There is a sense that Blair Witch is constantly on the verge of eating itself, asking the audience to wonder how deep all this unreality goes as the levels bounce off one another. Indeed, Blair Witch suggests that its characters are trapped in some sort of weird horror sequel. Repeatedly over the course of the film, characters point to overlapping events; to echoes of the first film playing out again for them. Events repeat, images recur, patterns echo. However, there is more to it than that.
Despite the film’s mythology hinging on ancient witchcraft, the horror of Blair Witch is largely technological and existential in nature. Characters repeatedly find themselves looping over one another, like footage put on repeat. Watching the film, it frequently seems like the characters are stuck on a scratched disk or a broken tape, repeating earlier events time and time again in defiance of physical reality. No matter how far the characters wander, they return to the same place. They run up the same flight of stairs several times in a two-storey house.
Understandably, looking and seeing becomes a major recurring motif of the film. After all, the central appeal of found footage horror is the idea that a horror is more authentic if it is caught and “trapped” on celluloid or digital film. Early in the film, it is suggested that nobody has seen the eponymous monster and lived to tell of it. Towards the end of the film, it is suggested that the key to surviving the encounter lies in not seeing the creature. It is very much a challenge issued to an audience watching a found footage horror.

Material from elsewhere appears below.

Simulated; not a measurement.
{"fragment": "CH3CH(CH2)NCH", "formula": "C4H7N", "face": "CoAl(110)", "about": "Part of a network of reactions for the thermal atomic layer deposition of CoAl on itself. The slab was cut from the crystal at rev-vdW-DF2's lattice (a = 2.839 Å), and is 6.2 Å thick, with its lowest 50% of atoms held and Al and Co outermost. It's the face that NiAl and RhAl have lowest in rev-vdW-DF2, and its surface energy is 5% above that of CoAl's own lowest, (210), at the middle of the film's range of chemical potentials. In rev-vdW-DF2's tests of this slab with Cl, CO and an adatom, a finer k-mesh than the energies' moved an energy of adsorption by up to 0.02 eV (0.8%), a wider cell (where the site was the same) by 0.006 eV (0.3%), and more held layers by 0.04 eV (1.9%), where the percentages are of those energies' mean size. The clean slab has no moment in rev-vdW-DF2, but r²SCAN+rVV10 has a magnetic state that is 41 meV an atom lower, which isn't used.", "method": "Plane-wave PAW DFT. rev-vdW-DF2 made the structures and vibrations, from starts that learned potentials proposed, and r²SCAN+rVV10, optB88-vdW and RPBE are single points on those structures. optB88-vdW is close kin to rev-vdW-DF2, so their agreement shows little, and RPBE has no dispersion, so it binds large fragments too weakly. A star marks what is adsorbed. Each fragment is alone in its cell on a clean face, where a film that grows is crowded and rough. Energies are electronic, with no zero-point energy unless they say so. The slab is Al32Co32, with its lowest 32 atoms held, in a cell of 0.91 nm² by 22.5 Å, with a dipole correction. Its k-mesh is 2×2 shifted for structures and 3×3 shifted for energies, which are extrapolated from a Gaussian smearing of 0.2 eV. Each energy had a search for lower electronic states. rev-vdW-DF2's also tested for a magnet, and the other methods have spin only where it found one. Free molecules and solids were relaxed in rev-vdW-DF2 too, in cells and meshes of their own, and each method has one cutoff for them and the slab. Atoms count as bonded within 1.22 times the sum of their covalent radii plus 0.1 Å, and hollows of different stacking aren't told apart.", "search": "The learned potential PET-MAD relaxed 64 starts, which were made by docking it at random sites. It then tried 32 changes to the lowest. Another learned potential relaxed 96 more starts. DFT relaxed 5 of the proposed structures.", "known_errors": ["Against 9 binding energies of H, O and small molecules on Ru, Rh and Ir, derived from measurements, the mean absolute error was 0.33 eV (29% of the mean size) in rev-vdW-DF2, 0.49 (43%) in r²SCAN+rVV10, 0.33 (29%) in optB88-vdW and 0.29 (25%) in RPBE. In rev-vdW-DF2, all of them were too strong. RPBE's error is mostly that of NH₃ and two alkanes, which it binds too weakly or not at all. In rev-vdW-DF2, 7 differences between them of over 0.2 eV (0.61 on average) were 25% off, and 100% had the right sign. So rev-vdW-DF2 missed our pass mark (0.2 eV and 25%, with differences under 50% off and 85% right in sign). Trends between faces are barely tested. No measured case had a halogen, a precursor or a large ligand, or was on Mo or a compound.", "A random 75 early fragments were searched again, about three times as hard and from another seed. In rev-vdW-DF2 that found a state over 0.1 eV lower (3% of a mean formation energy) in 6 of them, by at most 0.8 eV. The larger ones among them had had about 50 to 65 starts on PET-MAD, where later ones have 112."], "first_starts_that_became_something_else_on_PET-MAD": {"CH3CH(CH2)NC* + H*": 3, "cyclo[CH(CH3)CH2CHN]*": 1, "CH3C(CH2)NCH* + H*": 1, "CH3CHCH2* + HCN*": 1}, "formation_energy_eV": {"reaction": "4 CH4(g) + NH3(g) → CH3CH(CH2)NCH* + 6 H2(g)", "rev-vdW-DF2": 2.86, "r²SCAN+rVV10": 3.07, "optB88-vdW": 2.89, "RPBE": 4.8, "range": "1.94 eV, 57% of their mean size (0.21 eV without RPBE)", "signs": "agree"}, "in_rev-vdW-DF2": {"bonded": "C to 1 Al and 2 Co; N to 1 Al and 1 Co; C to 1 Al and 1 Co", "bonds_to_the_slab_Å": {"C1–Co(s)": [1.92, 2.08], "C1–Al(s)": [2.55], "N3–Al(s)": [1.9], "N3–Co(s)": [2.0], "C6–Al(s)": [2.14], "C6–Co(s)": [2.23]}, "own_bonds_Å": {"C1–N3": 1.38, "N3–C4": 1.48, "C4–C6": 1.55, "C4–C9": 1.53}, "bader_charge_e": -1.53, "bader_charges_e": {"C1": -0.01, "N3": -1.35, "C4": 0.33, "C6": -0.6, "C9": 0.02}, "work_function_eV": {"clean": 5.0, "with_it": 4.16}, "d_band_centre_of_the_bonded_atoms_when_clean_eV": -0.72, "largest_move_of_a_slab_atom_Å": 0.22, "wavenumbers_cm-1": "79 143 208 229 251 263 303 418 446 472 517 602 606 785 819 884 961 1003 1058 1111 1130 1190 1210 1270 1285 1334 1351 1434 1439 2641 2907 2920 2930 2977 3002 3019", "poses_and_their_eV_above_it_on_the_structures_mesh": [["C to 1 Al and 2 Co; N to 1 Al and 1 Co; C to 1 Al and 1 Co", 0.0], ["C to 1 Al and 2 Co; N to 1 Al and 1 Co; C to 1 Al and 1 Co", 0.02], ["C to 1 Al and 2 Co; N to 1 Al and 1 Co; C to 1 Al and 1 Co", 0.25], ["C to 1 Al and 2 Co (×2); N to 1 Al and 2 Co", 0.43]], "structure_Å": "C1 0.00 0.00 1.36; H2 -0.46 0.35 2.31; N3 1.38 -0.02 1.33; C4 2.36 0.31 2.38; H5 2.19 1.34 2.73; C6 3.75 0.22 1.71; H7 4.50 0.81 2.26; H8 4.12 -0.84 1.80; C9 2.21 -0.67 3.55; H10 2.96 -0.46 4.32; H11 1.21 -0.60 4.00; H12 2.36 -1.71 3.19; Al(s) -1.63 1.38 -0.03; Co(s) -0.77 -0.93 -0.13; Co(s) 0.80 1.23 -0.12; Al(s) 1.81 -1.18 -0.12; Al(s) 3.34 1.34 -0.07; Co(s) 4.26 -0.95 -0.12"}, "run_times": ["a search for a fragment's poses with the learned potential PET-MAD (76 atoms): 214 s on 16 vCPUs (AMD EPYC).", "relaxations with a learned potential, and not DFT (76 atoms): 21 s on one shared H100.", "rev-vdW-DF2 relaxation of a slab, 6 runs (64 to 76 atoms): 17 to 69 s each on 16 vCPUs (AMD EPYC).", "rev-vdW-DF2 single point on a slab, with a search for lower electronic states, 3 runs (64 to 76 atoms): 11 to 262 s each on 16 vCPUs (AMD EPYC).", "r²SCAN+rVV10 single point on a slab, with a search for lower electronic states, 2 runs (64 to 76 atoms): 60 to 62 s each on 16 vCPUs (AMD EPYC).", "optB88-vdW single point on a slab, with a search for lower electronic states, 2 runs (64 to 76 atoms): 23 to 29 s each on 16 vCPUs (AMD EPYC).", "RPBE single point on a slab, with a search for lower electronic states, 2 runs (64 to 76 atoms): 15 to 20 s each on 16 vCPUs (AMD EPYC).", "rev-vdW-DF2 force constants of an adsorbate by finite differences in the DFT code, 2 runs (76 atoms): 259 to 277 s each on 16 vCPUs (AMD EPYC)."]}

This is all very clever, and speaks to the skill of Wingard and Barrett. Blair Witch bends the unreality of found footage horror back upon itself with a practised ease, recalling the charm of their earlier collaborations on self-aware films like The Guest. However, the pair find themselves working within rather severe limitations with Blair Witch. Most notably, the film can only support so much irony. It needs to be an effective horror in its own right as much as a clever twist on a long-standing genre.

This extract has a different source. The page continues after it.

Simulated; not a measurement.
{"formula": "RbNaZn2P2", "space_group": "P-3m1", "property": "point defect", "of": {"defect": "Rb on Na's site"}, "method": {"name": "r²SCAN supercell at one k-point, searched from several starting structures in PBEsol, corrected for its size, and set against HSE06's band edges", "program": "VASP 6.6.1, with our DFT code for the band edges and the permittivity, and pydefect 0.10.1 for the correction"}, "notes": ["Charges from +2 to −2 were calculated, in a supercell of 54 atoms whose images lie 11.9 Å apart. There, at one mean-value k-point, away from Γ, VASP relaxed 17 defect structures with PBEsol, and then, with r²SCAN, the best at each charge that the defect held. A relaxation stops, often at its first step in the second functional, once it is predicted to gain under 4 meV more in the first or 8 meV in the second, and that gain is counted. One that runs out of steps may have up to 50 meV left. The size correction (after Kumagai and Oba) uses a static permittivity of 8.8 to 13.1 by axis.", "An electron that might trap itself beside it wasn't sought. Only the nearest neighbours are listed, so longer bonds may be left out.", "The remaining notes are on the crystal's structure and ground state.", "The gap in r²SCAN is typically 20 to 30% too narrow, by our tests."], "caution": "Some of these results are doubtful; see the notes after them.", "structure": {"cell": {"a": 4.046, "c": 9.678}, "sites": [["Rb", "1a", 0, 0, 0], ["Na", "1b", 0, 0, 0.5], ["Zn", "2d", "1/3", "2/3", 0.2854], ["P", "2d", "1/3", "2/3", 0.7206]], "relaxed_in": "r²SCAN", "starting_structure": "a calculated one from the Open Quantum Materials Database"}, "values": {"host_band_gap_eV": 1.61, "stable_charges": [0], "transition_levels": [], "formation_energy_with_fermi_level_at_valence_band_top_eV": {"0": 0.8}, "formation_energy_with_fermi_level_in_mid_gap_eV": 0.8, "growth_for_these_energies": {"favours_the_defect": "most", "chemical_potentials_from_elements_at_0_K_eV": {"Rb": -0.2, "Na": -0.2}, "in_equilibrium_with": ["solid RbZnP (structure by analogy)"]}}, "ground_state": {"method": "r²SCAN", "program": "our DFT code", "energy_above_hull_meV_per_atom": 0, "magnetic_order": "none"}, "notes_on_the_results": {"notes": ["Aligned by the mean electrostatic potential, HSE06's valence-band top lies 0.30 eV below r²SCAN's, and its conduction-band bottom level with r²SCAN's, whose gap is 1.31 eV with the supercell's settings. Unless it is said below, a deep level stays put while those edges move, so its depth changes by that edge's shift.", "The defect is neutral at every Fermi level, with no level in the gap.", "At a charge of 0, it has 6 Zn at 3.22 Å, 6 P at 3.28 Å and 6 Na at 4.03 Å, where Na had 6 Zn at 3.13 Å, 6 P at 3.16 Å and 6 Na at 4.05 Å.", "With the Fermi level at the valence-band top, the formation energy is 3.55 eV at a charge of +2. By these runs that charge is never stable, and in a larger cell the defect may not keep it."], "on_the_method": {"known_error": "This sort of defect wasn't checked systematically, but donors' levels deeper than 0.1 eV were 0.4 eV from measured ones on average, and anion vacancies' 0.6 eV; formation energies were 0.5 eV off for Schottky and Frenkel pairs, nearly all in halides, and a like calculation of neutral oxygen vacancies was 0.8 eV off."}}, "run_times": {"this_property": ["Our DFT code, r²SCAN single point (6 atoms, 72 k-points): 6 s on 4 vCPUs (Intel Xeon).", "Our DFT code, HSE06 single point with band energies (6 atoms, 144 k-points, bands at 4 k-points): 75 s on 16 vCPUs (Intel Xeon).", "Our DFT code, r²SCAN single point with band energies (6 atoms, 144 k-points, bands at 4 k-points): 6 s on 4 vCPUs (Intel Xeon).", "Our DFT code, r²SCAN DFPT Γ-point phonons, permittivity and Born charges with their ground state (6 atoms, 243 k-points, 576-point k-mesh for the density and further k-points of its own for the field's response): 56 s on 16 vCPUs (Intel Xeon).", "pydefect, finite-size charge corrections, 15 runs: 1 to 4 s each on 4 vCPUs (AMD EPYC), summing to 37 s.", "Its runs, timed or not, include those on the perfect crystal, and any on an element, but not those behind its hull of competing phases."]}}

The problem is that the scares in Blair Witch are all very conventional. They are heavily reliant on jump scares conveyed through classic found-footage trappings; the use of natural light to create convenient negative space, the rendering of underwhelming CGI that only splashes in a couple of frames, the exploitation of the extremely confined perspective of in-universe cameras to allow threats to appear out of nowhere and attack unseen. There is nothing inherently wrong with these elements, and Wingard uses them well enough, but they aren’t as clever as the film.
This is ultimately the biggest issue with Blair Witch. The film has a very clever premise and framework, but it is doggedly conventional when it comes to delivering scares. There is an interesting contrast between the movie’s recursive postmodernism and its more traditional aesthetic. The film is very clever and very well-observed, but it also rests quite neatly on elements that are decidedly old-school. There is a weird dichotomy at the heart of the film that does not quite work, the film’s effective jump scares feeling insufficient of themselves.
It is hard to tell whether Blair Witch is simply too smart or not scary enough for its own good.